YOUR INSTRUCTIONS: What lines below hold the string "isolated"? Copy them all.

══ INPUT MATERIAL ══

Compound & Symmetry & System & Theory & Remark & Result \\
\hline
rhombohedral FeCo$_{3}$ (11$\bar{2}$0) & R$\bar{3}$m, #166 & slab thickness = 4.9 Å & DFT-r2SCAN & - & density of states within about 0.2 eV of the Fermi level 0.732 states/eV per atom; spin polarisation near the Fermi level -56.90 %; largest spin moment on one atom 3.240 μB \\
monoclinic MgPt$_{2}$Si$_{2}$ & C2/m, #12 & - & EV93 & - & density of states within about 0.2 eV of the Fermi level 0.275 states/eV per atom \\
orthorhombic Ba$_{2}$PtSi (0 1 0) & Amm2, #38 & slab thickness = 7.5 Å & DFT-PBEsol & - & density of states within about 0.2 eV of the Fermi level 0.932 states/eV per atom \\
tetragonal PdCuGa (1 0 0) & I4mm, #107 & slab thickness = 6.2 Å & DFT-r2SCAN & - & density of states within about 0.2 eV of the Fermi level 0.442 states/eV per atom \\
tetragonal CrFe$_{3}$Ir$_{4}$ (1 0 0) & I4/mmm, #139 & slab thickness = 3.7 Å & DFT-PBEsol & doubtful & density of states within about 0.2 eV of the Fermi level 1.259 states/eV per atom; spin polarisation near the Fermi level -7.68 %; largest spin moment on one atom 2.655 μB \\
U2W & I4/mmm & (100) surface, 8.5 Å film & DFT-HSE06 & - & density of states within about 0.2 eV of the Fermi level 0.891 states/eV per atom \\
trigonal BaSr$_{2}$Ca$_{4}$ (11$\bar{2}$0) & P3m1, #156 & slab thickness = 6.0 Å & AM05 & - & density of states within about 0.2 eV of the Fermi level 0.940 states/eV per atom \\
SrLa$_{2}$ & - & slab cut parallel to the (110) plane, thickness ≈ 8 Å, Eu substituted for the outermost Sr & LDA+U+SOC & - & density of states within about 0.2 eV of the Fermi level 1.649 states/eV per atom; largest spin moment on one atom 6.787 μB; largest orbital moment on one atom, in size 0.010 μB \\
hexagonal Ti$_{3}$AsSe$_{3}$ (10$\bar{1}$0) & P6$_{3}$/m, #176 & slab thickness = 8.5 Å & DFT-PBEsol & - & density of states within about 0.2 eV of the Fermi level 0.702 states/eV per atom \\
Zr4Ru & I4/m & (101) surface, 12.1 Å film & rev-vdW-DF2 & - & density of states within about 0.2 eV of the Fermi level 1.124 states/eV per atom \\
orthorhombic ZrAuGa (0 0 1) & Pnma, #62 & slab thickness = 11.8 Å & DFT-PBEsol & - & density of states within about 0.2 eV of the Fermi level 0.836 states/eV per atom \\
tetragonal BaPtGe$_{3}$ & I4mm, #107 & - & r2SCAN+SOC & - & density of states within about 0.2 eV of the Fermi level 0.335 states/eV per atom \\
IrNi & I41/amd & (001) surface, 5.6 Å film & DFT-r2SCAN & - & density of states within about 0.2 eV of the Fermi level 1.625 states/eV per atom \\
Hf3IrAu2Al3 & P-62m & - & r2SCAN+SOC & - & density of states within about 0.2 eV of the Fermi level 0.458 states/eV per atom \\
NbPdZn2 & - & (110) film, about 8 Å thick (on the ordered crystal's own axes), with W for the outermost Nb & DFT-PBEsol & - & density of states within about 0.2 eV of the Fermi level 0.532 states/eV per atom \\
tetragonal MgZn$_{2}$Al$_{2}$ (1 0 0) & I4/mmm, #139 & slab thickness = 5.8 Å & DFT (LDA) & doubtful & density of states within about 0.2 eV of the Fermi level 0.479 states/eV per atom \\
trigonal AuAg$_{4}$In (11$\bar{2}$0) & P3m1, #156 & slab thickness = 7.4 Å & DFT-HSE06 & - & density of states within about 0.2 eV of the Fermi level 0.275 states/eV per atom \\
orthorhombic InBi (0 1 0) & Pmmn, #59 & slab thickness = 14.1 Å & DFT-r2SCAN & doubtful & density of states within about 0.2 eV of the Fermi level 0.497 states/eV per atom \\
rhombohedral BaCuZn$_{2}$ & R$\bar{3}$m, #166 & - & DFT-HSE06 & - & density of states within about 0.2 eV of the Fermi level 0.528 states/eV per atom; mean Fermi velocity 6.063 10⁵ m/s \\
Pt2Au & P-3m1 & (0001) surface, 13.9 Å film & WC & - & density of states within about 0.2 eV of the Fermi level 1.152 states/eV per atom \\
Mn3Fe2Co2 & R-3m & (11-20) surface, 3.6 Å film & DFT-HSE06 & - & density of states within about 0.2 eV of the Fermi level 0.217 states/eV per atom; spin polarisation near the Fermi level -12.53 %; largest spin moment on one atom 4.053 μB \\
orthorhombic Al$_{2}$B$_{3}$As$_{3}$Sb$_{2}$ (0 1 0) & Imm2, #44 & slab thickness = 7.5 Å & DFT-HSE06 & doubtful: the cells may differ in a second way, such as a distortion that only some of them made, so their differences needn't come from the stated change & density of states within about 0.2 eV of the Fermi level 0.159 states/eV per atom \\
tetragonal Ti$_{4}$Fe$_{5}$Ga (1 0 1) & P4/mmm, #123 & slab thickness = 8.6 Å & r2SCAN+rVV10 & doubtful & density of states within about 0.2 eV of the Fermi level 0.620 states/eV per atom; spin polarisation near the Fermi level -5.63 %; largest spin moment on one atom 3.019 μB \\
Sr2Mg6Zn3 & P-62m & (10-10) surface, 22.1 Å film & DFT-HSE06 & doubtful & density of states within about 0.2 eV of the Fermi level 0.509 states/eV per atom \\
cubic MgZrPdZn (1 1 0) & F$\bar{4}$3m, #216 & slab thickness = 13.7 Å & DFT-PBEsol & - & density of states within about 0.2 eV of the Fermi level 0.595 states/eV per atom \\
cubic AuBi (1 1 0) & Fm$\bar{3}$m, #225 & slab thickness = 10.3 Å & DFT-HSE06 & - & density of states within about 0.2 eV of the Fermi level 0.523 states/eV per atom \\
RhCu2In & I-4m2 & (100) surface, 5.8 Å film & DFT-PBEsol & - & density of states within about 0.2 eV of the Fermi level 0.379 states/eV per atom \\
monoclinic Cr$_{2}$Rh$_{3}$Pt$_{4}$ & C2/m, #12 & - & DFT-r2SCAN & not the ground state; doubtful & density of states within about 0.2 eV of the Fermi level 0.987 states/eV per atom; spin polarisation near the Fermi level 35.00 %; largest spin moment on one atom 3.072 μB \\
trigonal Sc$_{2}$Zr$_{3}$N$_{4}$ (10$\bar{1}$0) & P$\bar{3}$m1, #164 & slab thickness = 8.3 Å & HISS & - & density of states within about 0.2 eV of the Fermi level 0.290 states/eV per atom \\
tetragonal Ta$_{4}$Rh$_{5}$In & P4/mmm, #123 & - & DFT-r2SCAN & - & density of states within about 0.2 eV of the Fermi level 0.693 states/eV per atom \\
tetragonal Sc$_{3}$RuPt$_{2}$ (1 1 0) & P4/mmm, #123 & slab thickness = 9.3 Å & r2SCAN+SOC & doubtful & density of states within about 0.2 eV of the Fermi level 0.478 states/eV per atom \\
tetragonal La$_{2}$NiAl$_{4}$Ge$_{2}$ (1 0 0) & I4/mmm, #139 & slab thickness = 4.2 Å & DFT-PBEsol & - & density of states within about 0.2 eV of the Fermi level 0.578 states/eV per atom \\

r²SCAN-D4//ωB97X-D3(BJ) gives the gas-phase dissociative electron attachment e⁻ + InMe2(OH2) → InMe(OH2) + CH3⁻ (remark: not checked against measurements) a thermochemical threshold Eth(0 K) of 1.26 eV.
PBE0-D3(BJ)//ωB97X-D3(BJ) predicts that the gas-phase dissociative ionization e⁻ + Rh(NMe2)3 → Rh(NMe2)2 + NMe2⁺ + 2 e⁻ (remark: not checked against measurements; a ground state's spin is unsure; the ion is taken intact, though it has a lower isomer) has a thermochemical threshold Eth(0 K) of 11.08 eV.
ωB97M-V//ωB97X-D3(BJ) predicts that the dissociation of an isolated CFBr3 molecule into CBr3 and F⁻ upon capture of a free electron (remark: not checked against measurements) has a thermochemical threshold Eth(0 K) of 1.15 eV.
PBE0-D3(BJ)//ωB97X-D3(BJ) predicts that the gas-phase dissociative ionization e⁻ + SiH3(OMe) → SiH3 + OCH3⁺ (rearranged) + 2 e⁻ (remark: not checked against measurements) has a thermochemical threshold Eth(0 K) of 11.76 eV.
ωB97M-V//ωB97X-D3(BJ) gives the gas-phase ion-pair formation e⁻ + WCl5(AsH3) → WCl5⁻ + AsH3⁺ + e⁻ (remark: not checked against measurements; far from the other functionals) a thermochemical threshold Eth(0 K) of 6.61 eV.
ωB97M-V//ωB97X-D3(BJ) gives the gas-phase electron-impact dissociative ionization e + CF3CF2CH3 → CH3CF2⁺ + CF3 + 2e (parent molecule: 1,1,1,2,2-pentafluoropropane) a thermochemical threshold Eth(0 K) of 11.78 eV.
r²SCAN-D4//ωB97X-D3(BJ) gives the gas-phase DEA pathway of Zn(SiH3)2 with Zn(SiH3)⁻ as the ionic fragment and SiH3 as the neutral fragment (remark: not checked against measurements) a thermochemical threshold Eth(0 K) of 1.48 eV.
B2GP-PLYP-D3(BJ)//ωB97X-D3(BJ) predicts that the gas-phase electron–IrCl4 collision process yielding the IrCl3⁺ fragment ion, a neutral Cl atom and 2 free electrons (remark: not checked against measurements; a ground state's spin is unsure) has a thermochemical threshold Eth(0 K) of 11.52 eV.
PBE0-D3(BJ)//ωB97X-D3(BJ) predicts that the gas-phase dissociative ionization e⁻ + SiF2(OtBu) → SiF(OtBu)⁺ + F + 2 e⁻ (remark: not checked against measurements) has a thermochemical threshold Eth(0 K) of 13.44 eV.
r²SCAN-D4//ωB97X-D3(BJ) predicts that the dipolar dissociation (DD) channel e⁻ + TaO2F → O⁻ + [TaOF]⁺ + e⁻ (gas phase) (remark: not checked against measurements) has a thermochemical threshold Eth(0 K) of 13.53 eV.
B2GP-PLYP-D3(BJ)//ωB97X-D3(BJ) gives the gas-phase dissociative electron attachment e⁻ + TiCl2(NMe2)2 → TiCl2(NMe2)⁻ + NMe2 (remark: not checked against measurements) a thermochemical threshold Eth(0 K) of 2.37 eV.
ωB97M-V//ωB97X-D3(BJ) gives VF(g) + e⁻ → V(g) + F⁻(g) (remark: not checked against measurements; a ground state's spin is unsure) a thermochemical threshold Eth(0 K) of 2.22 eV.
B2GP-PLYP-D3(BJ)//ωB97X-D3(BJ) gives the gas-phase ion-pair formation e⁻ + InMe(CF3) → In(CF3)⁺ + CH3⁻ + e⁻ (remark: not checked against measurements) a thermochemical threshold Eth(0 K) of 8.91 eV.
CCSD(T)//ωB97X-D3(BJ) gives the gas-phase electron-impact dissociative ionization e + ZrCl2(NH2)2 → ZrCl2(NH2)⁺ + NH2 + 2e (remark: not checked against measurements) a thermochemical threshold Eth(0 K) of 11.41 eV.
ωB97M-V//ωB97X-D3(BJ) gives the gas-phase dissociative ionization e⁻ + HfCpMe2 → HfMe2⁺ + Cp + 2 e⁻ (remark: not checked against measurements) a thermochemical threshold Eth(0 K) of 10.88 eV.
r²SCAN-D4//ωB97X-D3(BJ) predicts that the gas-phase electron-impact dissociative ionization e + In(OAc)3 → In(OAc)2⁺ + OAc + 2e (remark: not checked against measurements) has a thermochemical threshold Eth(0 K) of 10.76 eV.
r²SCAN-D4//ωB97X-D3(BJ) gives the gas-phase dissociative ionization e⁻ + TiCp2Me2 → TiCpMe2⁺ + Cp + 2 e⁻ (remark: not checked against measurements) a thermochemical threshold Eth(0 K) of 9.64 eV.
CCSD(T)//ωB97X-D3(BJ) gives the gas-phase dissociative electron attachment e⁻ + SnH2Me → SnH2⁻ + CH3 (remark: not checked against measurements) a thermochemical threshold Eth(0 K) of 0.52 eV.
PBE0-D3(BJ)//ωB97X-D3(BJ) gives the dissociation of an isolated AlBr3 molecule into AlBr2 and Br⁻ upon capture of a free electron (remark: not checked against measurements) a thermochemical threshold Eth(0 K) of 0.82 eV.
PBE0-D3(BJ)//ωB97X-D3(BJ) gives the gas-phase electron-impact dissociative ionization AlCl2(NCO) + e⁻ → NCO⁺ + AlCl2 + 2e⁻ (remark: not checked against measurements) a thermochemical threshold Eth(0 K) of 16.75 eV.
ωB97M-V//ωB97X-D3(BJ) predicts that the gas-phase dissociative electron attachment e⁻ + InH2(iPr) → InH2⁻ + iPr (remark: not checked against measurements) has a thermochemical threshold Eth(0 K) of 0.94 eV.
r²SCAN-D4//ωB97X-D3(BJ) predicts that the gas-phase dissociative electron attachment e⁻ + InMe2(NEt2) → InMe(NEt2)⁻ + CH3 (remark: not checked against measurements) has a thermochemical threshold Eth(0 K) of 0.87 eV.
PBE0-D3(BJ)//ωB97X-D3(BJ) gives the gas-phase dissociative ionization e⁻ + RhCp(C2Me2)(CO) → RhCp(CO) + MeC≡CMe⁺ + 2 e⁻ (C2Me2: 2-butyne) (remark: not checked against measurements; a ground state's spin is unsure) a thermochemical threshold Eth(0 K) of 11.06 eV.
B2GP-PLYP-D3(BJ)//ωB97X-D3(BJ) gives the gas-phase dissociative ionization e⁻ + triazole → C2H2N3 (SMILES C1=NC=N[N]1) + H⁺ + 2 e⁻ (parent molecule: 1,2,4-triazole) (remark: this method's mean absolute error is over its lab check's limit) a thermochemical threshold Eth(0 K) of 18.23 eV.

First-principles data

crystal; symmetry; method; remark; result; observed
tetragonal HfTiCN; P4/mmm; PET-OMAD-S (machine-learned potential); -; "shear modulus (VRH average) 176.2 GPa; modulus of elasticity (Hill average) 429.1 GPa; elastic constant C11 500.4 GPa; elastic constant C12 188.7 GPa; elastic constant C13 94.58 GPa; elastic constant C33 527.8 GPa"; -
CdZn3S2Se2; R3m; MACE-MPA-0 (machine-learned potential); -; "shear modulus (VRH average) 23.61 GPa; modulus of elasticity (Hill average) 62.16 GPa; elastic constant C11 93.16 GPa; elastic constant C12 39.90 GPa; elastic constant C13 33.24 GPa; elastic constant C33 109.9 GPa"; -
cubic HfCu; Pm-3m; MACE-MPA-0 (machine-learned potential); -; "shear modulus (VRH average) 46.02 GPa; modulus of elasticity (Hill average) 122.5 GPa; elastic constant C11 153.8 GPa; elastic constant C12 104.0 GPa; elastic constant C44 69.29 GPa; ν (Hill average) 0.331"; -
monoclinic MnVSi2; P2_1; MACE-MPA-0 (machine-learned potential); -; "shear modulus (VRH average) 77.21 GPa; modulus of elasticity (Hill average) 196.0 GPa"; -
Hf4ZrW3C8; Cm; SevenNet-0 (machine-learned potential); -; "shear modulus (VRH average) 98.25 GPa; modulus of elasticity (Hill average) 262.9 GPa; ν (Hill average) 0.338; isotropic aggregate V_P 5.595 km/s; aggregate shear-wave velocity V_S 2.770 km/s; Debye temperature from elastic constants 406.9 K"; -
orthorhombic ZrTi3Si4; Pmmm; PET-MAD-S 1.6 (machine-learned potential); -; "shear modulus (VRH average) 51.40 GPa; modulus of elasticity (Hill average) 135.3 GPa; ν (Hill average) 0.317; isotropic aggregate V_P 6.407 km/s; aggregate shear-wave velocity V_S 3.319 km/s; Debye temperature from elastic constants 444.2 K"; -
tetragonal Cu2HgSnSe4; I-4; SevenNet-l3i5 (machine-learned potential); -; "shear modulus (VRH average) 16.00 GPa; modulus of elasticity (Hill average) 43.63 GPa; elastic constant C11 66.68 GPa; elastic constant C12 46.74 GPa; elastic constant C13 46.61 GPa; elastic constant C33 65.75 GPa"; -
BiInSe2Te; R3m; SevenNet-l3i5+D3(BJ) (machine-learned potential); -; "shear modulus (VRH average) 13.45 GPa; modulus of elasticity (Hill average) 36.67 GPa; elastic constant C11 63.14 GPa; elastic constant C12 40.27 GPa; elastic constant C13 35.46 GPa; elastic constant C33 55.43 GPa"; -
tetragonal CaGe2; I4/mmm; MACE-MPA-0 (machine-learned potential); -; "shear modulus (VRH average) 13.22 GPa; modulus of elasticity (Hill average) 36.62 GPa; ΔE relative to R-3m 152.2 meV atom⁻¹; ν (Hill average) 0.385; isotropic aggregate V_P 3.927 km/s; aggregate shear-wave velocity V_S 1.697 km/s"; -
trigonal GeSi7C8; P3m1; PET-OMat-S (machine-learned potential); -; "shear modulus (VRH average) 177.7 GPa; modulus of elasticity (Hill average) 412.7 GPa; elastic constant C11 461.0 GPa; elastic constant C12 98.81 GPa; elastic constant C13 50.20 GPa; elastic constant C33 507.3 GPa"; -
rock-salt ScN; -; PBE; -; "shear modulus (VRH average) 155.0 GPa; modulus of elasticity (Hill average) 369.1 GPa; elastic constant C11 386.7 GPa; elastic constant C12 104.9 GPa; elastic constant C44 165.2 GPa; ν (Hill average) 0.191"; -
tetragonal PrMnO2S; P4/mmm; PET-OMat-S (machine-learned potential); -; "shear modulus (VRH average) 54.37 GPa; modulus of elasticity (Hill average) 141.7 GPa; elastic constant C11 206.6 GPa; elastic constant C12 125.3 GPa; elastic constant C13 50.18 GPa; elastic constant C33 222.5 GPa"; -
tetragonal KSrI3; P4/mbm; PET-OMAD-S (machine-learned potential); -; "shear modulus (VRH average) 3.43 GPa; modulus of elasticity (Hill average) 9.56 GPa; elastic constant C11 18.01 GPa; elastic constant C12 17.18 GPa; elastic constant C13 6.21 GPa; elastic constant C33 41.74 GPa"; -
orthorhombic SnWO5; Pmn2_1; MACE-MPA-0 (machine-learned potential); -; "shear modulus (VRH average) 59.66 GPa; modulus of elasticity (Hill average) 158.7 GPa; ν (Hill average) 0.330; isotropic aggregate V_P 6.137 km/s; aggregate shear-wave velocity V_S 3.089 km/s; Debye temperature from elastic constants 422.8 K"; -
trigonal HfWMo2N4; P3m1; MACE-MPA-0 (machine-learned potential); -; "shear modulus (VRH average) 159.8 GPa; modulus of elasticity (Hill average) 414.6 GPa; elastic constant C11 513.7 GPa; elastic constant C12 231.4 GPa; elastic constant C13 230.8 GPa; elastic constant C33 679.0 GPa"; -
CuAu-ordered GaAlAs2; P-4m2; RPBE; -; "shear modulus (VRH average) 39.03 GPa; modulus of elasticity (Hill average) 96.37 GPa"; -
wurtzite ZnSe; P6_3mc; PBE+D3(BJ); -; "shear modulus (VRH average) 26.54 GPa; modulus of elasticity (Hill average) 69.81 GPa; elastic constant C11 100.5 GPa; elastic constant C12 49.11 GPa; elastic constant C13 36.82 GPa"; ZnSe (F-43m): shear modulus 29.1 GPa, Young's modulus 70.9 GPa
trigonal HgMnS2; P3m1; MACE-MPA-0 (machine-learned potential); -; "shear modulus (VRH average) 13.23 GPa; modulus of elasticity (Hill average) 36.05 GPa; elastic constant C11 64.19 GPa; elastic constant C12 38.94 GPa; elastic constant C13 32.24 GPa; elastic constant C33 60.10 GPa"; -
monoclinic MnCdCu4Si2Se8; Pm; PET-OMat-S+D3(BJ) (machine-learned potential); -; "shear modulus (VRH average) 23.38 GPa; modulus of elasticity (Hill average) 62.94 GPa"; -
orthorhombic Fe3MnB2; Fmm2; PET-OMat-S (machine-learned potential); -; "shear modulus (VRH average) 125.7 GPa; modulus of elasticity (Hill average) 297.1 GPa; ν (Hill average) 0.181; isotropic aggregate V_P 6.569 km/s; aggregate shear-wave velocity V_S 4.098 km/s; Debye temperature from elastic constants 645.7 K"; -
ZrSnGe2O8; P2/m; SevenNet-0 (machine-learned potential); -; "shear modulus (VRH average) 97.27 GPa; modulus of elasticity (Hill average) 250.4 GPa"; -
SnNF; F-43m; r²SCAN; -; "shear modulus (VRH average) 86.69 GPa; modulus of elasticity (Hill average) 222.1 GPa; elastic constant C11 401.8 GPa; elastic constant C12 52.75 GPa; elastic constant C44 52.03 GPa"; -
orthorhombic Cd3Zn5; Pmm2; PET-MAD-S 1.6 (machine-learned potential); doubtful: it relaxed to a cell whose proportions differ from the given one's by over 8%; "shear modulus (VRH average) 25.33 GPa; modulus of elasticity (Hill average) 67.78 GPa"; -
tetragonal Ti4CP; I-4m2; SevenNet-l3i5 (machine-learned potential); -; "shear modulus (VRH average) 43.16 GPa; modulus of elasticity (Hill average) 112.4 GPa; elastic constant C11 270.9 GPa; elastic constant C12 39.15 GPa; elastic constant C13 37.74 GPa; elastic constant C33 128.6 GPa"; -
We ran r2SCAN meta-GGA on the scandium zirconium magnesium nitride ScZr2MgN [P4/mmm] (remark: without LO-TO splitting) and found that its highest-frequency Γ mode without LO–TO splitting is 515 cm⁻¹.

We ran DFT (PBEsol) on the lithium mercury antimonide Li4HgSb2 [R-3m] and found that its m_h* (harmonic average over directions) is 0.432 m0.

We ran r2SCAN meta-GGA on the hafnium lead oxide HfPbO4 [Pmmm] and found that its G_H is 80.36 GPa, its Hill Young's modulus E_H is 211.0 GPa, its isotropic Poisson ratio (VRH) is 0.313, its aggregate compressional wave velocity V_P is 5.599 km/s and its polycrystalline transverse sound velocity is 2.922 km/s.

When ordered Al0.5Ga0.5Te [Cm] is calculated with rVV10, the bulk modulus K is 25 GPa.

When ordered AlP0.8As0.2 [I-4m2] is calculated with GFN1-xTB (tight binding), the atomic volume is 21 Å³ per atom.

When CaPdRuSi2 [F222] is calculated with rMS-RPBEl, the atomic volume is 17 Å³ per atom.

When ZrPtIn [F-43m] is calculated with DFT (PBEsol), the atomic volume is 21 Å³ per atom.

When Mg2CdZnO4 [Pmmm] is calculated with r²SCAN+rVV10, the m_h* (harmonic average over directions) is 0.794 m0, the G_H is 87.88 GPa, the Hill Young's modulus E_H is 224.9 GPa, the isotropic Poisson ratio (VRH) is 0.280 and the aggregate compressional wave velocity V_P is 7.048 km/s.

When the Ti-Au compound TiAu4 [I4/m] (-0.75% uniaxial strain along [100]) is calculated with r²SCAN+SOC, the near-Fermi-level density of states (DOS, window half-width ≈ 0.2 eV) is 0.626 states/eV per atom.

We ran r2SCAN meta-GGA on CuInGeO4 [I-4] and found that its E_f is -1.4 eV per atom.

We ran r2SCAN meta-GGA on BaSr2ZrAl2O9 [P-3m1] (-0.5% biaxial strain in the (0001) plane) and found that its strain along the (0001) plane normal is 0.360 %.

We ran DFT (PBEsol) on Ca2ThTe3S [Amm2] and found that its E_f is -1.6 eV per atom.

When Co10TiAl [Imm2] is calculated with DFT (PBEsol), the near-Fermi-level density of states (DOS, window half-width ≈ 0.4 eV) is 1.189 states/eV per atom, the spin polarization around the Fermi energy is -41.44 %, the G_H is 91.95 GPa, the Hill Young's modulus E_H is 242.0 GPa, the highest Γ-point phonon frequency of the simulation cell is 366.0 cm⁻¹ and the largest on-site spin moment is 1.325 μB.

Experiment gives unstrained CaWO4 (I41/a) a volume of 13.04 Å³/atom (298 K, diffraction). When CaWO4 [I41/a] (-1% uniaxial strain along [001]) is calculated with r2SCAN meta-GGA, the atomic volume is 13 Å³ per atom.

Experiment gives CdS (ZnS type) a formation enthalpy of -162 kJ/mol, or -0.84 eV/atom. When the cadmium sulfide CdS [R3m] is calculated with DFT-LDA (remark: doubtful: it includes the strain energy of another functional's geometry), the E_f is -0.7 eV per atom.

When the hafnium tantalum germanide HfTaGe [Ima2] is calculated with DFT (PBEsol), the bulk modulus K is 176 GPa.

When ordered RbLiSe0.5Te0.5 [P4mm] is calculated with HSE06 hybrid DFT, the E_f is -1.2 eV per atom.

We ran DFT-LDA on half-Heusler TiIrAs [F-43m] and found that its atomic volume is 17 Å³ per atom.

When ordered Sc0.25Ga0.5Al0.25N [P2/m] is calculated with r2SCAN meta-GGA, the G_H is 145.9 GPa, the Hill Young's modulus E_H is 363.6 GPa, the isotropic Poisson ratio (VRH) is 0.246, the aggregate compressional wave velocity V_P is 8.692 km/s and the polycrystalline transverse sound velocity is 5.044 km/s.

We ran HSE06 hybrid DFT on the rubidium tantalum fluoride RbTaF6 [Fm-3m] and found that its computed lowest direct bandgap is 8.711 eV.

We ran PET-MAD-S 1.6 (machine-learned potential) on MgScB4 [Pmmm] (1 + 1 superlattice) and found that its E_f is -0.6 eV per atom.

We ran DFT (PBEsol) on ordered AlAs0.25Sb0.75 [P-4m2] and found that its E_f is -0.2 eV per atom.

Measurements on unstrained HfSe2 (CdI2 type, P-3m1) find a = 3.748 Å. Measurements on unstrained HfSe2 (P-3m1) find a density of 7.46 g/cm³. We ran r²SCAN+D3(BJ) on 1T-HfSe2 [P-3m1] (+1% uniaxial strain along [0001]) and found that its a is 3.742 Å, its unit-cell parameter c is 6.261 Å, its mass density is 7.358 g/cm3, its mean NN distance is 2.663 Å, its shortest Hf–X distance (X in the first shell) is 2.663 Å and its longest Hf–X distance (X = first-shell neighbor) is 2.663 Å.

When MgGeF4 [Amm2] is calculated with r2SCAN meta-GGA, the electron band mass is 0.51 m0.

═══

TASK ANSWER:
ωB97M-V//ωB97X-D3(BJ) predicts that the dissociation of an isolated CFBr3 molecule into CBr3 and F⁻ upon capture of a free electron (remark: not checked against measurements) has a thermochemical threshold Eth(0 K) of 1.15 eV.
PBE0-D3(BJ)//ωB97X-D3(BJ) gives the dissociation of an isolated AlBr3 molecule into AlBr2 and Br⁻ upon capture of a free electron (remark: not checked against measurements) a thermochemical threshold Eth(0 K) of 0.82 eV.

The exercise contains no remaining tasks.